Pudge: A 17-lb. Heavyweight

Sadie was one-and-a-half when we adopted her from a local pet rescue. At the time, she weighed the exact same as our well-fed cat; a solid twelve pounds. She was as quiet as a church mouse, never barked and loved going for long walks in the park. That was three-years, six-months and four-days ago.
But lately, we've noticed a shift in her motivation, and anything that might normally have summoned a desire to get off the couch is now being met with a series of stretches and lethargic maneuvers. What used to spark an eager and playful curiosity seems to be just another unwelcome interference to what she likes to call an afternoon nap–no matter what time of day or night it may be. And that delightful invitation we send her throughout the day is now beingreturned to sender, by means of no response...

"Come on, Sadie... Wanna go outside?!"

The husband seems to think that she's just suffering from seasonal depression after piling on an abnormal amount of winter weight. And as she waddles to the door each morning, fiercely shaking off at least two of her forty odd winks, it becomes quite clear that a brisk ten minute walk is going to take a whole lot longer–but that's only if he can get her out the door.

Saturday was bath day for Sadie; but when I tried to get her collar back on, it didn't fit. "How the hell could she even breathe with this thing on?" I wondered as I proceeded to loosen the strap another half-inch, but it wouldn't go on. "Sadie!" I laughed, "What have you been EATING?" I wrestled with her collar for a good five minutes before settling on a length that both allowed her to breathe and afforded me another two weeks without having to buy her a new one. Then I grabbed her leash and headed out the door. 

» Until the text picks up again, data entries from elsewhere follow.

We ran GGA-PBEsol on InAlS3 (space group P63/mmc) and found that its electron effective mass is 0.15 m_e.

DFT results

With r2SCAN on r2SCAN+rVV10 geometries, we obtain for an O atom (in O4Ru; bonded to Ru; one of 2 alike) of reacted RuO4 (turned into CH3O4Ru (with CH3 from the slab, on Si)) on CH3-terminated amorphous SiO2 (4.1 Si-CH3 nm⁻²) (coverage 0.69 per nm²) (remark: one small patch, and a learned potential made the glass; other products may be lower; less sure, as electrons probably drifted into a level that the hole pulls down) a QTAIM charge of O in the presence of the core hole, including the hole's charge of -0.42 e and an adsorbate's uptake of Bader electrons in response to core ionisation (overstates the charge transfer) of 0.26.

Calculations on a surface O atom (bonded to 5 Al; 2.2 Å below the adsorbate-free surface's top heavy atom; one of 2 alike) beside intact adsorbed AlEt3 on bare α-Al2O3(0001) (coverage 0.73 per nm²) with r2SCAN on r2SCAN+rVV10 geometries (remark: at best metastable, as a reacted form is lower) yield an initial-state Bader charge of O (no core hole) of -1.70 e and a QTAIM charge of O in the presence of the core hole, including the hole's charge of -0.99 e.

With r²SCAN, we obtain for an O_i-Zr_Hf pair in baddeleyite-type HfO2 (charge -2) a Bader charge on a single O atom at 1.0 Å from the defect centre of -1.27 e, a Bader charge on a single O atom at 2.0 Å from the defect centre of -1.28 e, a Bader charge on a single O atom at 2.1 Å from the defect centre of -1.28 e, a Bader charge on a single O atom at 2.4 Å from the defect centre of -1.37 e, a Bader charge on a single O atom at 2.6 Å from the defect centre of -1.30 e and a Bader charge on a single Hf atom at 2.6 Å from the defect centre of 2.62 e.

Calculations on N on O's site next to Sn on Ga's site in InGaZnO4 (P2/m) (Ga and Zn ordered in rows, charge 0, on the O site with 2 Ga at 1.88 to 2.15 Å and 2 Zn at 1.97 Å) with r²SCAN yield a Bader charge on a single O atom at 2.2 Å from the defect centre of -1.30 e, a mean Bader charge on 2 O atoms at 2.3 Å from the defect centre of -1.30 e, a Bader charge on a single Ga atom at 2.4 Å from the defect centre of 1.83 e, a mean Bader charge on 2 Zn atoms at 2.4 Å from the defect centre of 1.27 e, a Bader charge on a single O atom at 3.1 Å from the defect centre of -1.30 e and a mean Bader charge on 2 O atoms at 3.4 Å from the defect centre of -1.30 e.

First-principles data

Compound; Case; Theory; Remark; log10 uptake-rate ratio, W(110) over Si3N4, at 400 °C (lower bound); log10 uptake-rate ratio, W(110) over Si3N4, at 550 °C (lower bound); Upper limit of log10 of the uptake rate on W(110) over that on Si3N4 at 400 °C; Upper limit of log10 of the uptake rate on W(110) over that on Si3N4 at 550 °C
uncovered W(110) vs. NH2/NH-terminated amorphous Si3N4 (4.3 and 4.3 per nm² respectively); "initial uptake of MoCl5 after the inhibitor iodoethane (100 Pa; a full layer wherever it stays), gas-phase precursor at a pressure of 10 Pa"; transition-state theory on optB88-vdW//r2SCAN+rVV10 (no better than guessing on published processes); "r2SCAN+rVV10 missed its lab check on sticking probabilities; first steps on ideal surfaces, not a film's selectivity; one patch of a glass that a learned potential made; the limits are for a further step that takes 1 s or no time; the slab has a lower form; this approach missed its lab check on selectivity; uptake on Si3N4 may be too high; uptake on W(110) is rough"; -3.5; -5.9; 0.0; 0.4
Computed values

[HSE06] ZnCuAg4 in No. 12 (remark: without LO-TO splitting): highest zone-center phonon = 177 cm-1
[r²SCAN] ordered In0.5Al0.25Ga0.25Se in No. 1, -0.8% biaxial strain in the (001) plane (remark: without LO-TO splitting): highest zone-center phonon = 386 cm-1
[PBEsol] AlBAsSb in No. 25, -0.5% biaxial strain in the (001) plane (remark: without LO-TO splitting): highest zone-center phonon = 559 cm-1
[HSE06] BaSc2Y in No. 123 (remark: without LO-TO splitting): highest zone-center phonon = 177 cm-1
[PET-OMAD-S (machine-learned potential)] In4Ga3Sb2As5 in No. 160 (remark: without LO-TO splitting): highest zone-center phonon = 246 cm-1
[PET-OMat-S (machine-learned potential)] AgInSnS4 in No. 82 (remark: without LO-TO splitting): highest zone-center phonon = 322 cm-1
[r²SCAN] Y2Mn2CSi2 in No. 12, at 1.5 GPa (remark: without LO-TO splitting): highest zone-center phonon = 542 cm-1
[MACE-MPA-0 (machine-learned potential)] BaCuZn2Ga in No. 44 (remark: without LO-TO splitting): highest zone-center phonon = 172 cm-1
Crystal; Symmetry; System; Functional; Average outward movement of the atoms coordinating the defect site [Å]; Largest displacement magnitude among host-lattice atoms [Å]
Ge6S3SeTe2; P1, #1; neutral germanium-on-sulfur antisite defect (5-fold site), 24 atoms/cell; DFT (PBEsol); -0.053; 0.584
Calculated properties

r2SCAN predicts that SrCa2Ti2O7 (I4/mmm) has an energy separation ΔE to the next valence band of 0.03 eV.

Calculated properties

Q: What does PBE give for cubic perovskite IrBaO<sub>3</sub>?
A: The m<sub>spin</sub>(Ir) is 0.00 μB.

Q: What does optB86b-vdW give for CsCl-type IrY?
A: The m<sub>spin</sub>(Ir) is 0.00 μB.

Q: What does r²SCANh give for IrO2 (P42/mnm)?
A: The m<sub>spin</sub>(Ir) is 0.36 μB.

Q: What does rev-vdW-DF2 give for Na2IrO3 (C2/m)?
A: The m<sub>spin</sub>(Ir) is 0.45 μB.
As measured, it has an ordered moment of 0.22 μB (for Ir, at a low temperature, by neutron diffraction, on a single crystal).

Task: estimate the B3LYP result for B2 IrZr.
Answer: m<sub>spin</sub>(Ir) 0.20 μB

As we slowly made our way up the tiny hill near our house, I noticed that only one of us seemed to be moving. "Come ON!" I shouted, while tugging at her leash, "Let's GO!" But she was too busy sniffing the ground, looking for pecans that keep falling out of our tree. "Get that out of your mouth!" I demanded and continued to pull her uphill.

<<Crunch, crunch, crunch>>

By the time we got to the end of our street, she was ready to go home. And if it would have been up to my daughter, that's exactly what we would have done. "You guys are pathetic!" I laughed,"One just wants to watch TV, the other just wants to EAT it!" We continued to giggle at the sight of our pudgy little friend as she fought her way back to the house; and promised to get her back on a routine now that spring is in the air. But I have a strong feeling that our mandatory track meets are going to be met with much resistance and very little enthusiasm. 

I was thinking about making a Milk-Bone necklace so she'd chase me, but I'm scared of an attack.